* [Exercise requirements]
1: What topic does the next chapter cover, according to the linear regression text?
2: List every abbreviation beginning with "SS" that appears in the linear regression text.

* [Quoted passage]
--
Chapter 11 Linear Regression - Comparing two Continuous Variables

11.1 Part 2 – The F-test Version

So far we have learned how to use a \(t\)–test to find out if looking at an additional variable \(X\) helps us to explain the variation of a variable \(Y\), i.e. if we can improve our predictions of \(Y\) when we know what’s going on with \(X\). If the test is not significant, it means that there is no evidence in the data against the null hypothesis \(H_0: \beta_1 = 0\). This in turn means that we cannot confidently find a line that better explains \(Y\) than the horizontal line showning the mean of y.

Reminding ourselves about this graphical interpretation gives us the opportunity to derive a different method of testing \(H_0: \beta_1 = 0\) which is called \(F\)–test. In the current example, the \(F\)–test is equivalent to the \(t\)–test. Therefore, the following considerations won’t change our conclusions, but they will help us to understand how ANOVA (the topic of the next chapter) is related to linear regression.

If our data offer no evidence against \(H_0\) then we expect that the \(SSR\)73 for the null model (i.e. the horizontal line through \(\bar{y}\)) won’t be much different than the \(SSR\) for our OLS solution (i.e. the line we get by calculating \(\hat \beta_1\) and \(\hat \beta_0\) from the data). As both of these numbers are important, the \(SSR\) for the null model is commonly called \(SST\) (total sum of squares) whereas \(SSR\) specifically denotes the sum of the squared residuals of the OLS solution.

Both numbers are shown in Figure 11.1.

A comparison of SSR, SST and SSM in our simple example with four data points.

Figure 11.1: A comparison of SSR, SST and SSM in our simple example with four data points.

A comparison of SSR, SST and SSM in our simple example with four data points.

Figure 11.1: A comparison of SSR, SST and SSM in our simple example with four data points.

A comparison of SSR, SST and SSM in our simple example with four data points.

Figure 11.1: A comparison of SSR, SST and SSM in our simple example with four data points.

Independent of the example, we know that the OLS solution will overall have smaller residuals than the the null model, because the OLS line is specifically designed to be the line that minimises this criterion. This means that \(SST\) is always bigger than \(SSR\), no matter what the data look like which in turn means that \(SST - SSR\) will always be greater than zero. This number also has its own name, model sum of squares \(SSM\), and it is depicted in the right–hand–side of Figure 11.1.
--
* [Raw data]

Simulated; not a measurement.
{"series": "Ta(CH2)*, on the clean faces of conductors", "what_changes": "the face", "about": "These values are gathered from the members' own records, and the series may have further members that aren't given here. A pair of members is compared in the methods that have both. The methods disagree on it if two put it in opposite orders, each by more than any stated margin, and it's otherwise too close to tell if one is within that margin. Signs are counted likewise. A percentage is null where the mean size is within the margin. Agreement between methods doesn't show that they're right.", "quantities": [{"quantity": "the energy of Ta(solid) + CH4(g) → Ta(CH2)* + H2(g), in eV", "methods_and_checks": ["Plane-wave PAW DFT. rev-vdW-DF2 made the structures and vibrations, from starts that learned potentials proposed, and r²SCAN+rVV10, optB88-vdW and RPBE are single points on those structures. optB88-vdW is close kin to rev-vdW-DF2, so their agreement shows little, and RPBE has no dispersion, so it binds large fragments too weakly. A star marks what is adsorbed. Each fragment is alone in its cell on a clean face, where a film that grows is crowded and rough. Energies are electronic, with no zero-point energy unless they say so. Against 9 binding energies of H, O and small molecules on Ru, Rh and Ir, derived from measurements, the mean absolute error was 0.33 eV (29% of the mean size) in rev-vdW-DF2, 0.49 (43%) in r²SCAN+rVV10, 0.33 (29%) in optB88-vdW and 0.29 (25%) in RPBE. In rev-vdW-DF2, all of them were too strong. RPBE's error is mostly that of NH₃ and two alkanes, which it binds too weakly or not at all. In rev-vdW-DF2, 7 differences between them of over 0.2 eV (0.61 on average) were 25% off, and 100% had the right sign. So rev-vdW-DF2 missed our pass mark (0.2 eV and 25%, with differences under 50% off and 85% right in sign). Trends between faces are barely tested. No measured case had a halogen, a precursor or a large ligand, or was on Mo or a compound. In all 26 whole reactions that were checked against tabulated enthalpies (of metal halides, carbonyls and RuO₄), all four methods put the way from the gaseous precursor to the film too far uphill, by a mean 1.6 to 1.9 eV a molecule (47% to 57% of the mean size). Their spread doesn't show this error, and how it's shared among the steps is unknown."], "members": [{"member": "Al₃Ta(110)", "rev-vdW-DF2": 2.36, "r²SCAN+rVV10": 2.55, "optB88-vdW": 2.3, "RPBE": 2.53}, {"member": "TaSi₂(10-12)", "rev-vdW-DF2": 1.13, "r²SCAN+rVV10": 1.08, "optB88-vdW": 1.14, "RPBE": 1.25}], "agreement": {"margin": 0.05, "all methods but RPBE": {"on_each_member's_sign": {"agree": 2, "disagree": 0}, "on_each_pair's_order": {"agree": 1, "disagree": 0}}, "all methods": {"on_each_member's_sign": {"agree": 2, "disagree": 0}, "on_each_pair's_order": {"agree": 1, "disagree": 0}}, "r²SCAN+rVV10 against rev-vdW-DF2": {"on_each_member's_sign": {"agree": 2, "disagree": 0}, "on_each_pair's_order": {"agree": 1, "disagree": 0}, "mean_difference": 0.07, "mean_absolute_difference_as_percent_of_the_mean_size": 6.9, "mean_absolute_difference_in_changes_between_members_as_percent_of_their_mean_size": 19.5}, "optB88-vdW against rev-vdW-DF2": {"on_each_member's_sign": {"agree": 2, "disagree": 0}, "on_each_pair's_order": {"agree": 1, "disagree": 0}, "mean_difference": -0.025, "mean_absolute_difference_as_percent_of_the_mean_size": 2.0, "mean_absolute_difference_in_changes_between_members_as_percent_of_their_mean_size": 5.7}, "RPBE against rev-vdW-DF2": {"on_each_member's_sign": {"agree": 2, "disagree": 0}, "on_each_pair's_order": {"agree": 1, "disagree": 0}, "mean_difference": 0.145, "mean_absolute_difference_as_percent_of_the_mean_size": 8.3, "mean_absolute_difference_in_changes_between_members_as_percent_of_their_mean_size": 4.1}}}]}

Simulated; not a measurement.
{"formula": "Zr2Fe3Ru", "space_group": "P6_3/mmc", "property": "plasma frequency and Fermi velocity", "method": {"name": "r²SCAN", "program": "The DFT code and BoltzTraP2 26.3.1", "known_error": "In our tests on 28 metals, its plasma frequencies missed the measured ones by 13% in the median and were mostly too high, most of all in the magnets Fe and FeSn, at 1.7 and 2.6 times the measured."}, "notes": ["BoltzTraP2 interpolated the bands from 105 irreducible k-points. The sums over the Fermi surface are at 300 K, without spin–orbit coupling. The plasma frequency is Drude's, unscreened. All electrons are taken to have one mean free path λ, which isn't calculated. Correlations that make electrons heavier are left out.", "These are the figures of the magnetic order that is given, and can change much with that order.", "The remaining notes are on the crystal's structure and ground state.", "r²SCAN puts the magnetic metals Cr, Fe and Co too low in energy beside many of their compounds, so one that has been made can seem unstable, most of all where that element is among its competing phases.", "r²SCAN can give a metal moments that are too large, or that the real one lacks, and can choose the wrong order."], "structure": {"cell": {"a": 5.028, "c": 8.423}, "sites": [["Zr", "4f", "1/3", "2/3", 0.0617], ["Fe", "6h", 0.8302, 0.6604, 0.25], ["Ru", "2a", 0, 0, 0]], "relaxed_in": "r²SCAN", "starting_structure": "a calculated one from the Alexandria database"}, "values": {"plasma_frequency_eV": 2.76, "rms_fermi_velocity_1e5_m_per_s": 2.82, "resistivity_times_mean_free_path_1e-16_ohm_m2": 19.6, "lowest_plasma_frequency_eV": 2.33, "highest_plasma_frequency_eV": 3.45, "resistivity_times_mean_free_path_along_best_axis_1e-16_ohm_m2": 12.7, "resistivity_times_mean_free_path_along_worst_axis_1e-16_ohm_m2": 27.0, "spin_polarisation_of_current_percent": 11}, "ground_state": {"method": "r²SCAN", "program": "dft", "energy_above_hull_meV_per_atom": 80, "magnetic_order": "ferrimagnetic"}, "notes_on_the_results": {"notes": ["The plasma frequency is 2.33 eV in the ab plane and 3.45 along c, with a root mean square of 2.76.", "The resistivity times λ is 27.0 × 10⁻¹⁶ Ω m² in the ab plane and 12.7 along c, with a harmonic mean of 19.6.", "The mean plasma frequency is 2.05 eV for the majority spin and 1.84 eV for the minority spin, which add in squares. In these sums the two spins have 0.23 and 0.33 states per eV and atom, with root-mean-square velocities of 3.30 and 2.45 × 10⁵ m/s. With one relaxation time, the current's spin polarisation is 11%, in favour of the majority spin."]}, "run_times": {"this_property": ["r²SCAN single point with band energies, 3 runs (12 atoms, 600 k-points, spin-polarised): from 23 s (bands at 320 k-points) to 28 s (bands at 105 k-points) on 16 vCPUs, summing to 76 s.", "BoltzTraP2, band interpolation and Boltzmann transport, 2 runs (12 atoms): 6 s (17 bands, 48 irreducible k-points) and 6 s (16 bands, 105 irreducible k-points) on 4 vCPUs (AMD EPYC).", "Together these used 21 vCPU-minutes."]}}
--
* [Exercise responses]
1: ANOVA

2: SSR, SST, SSM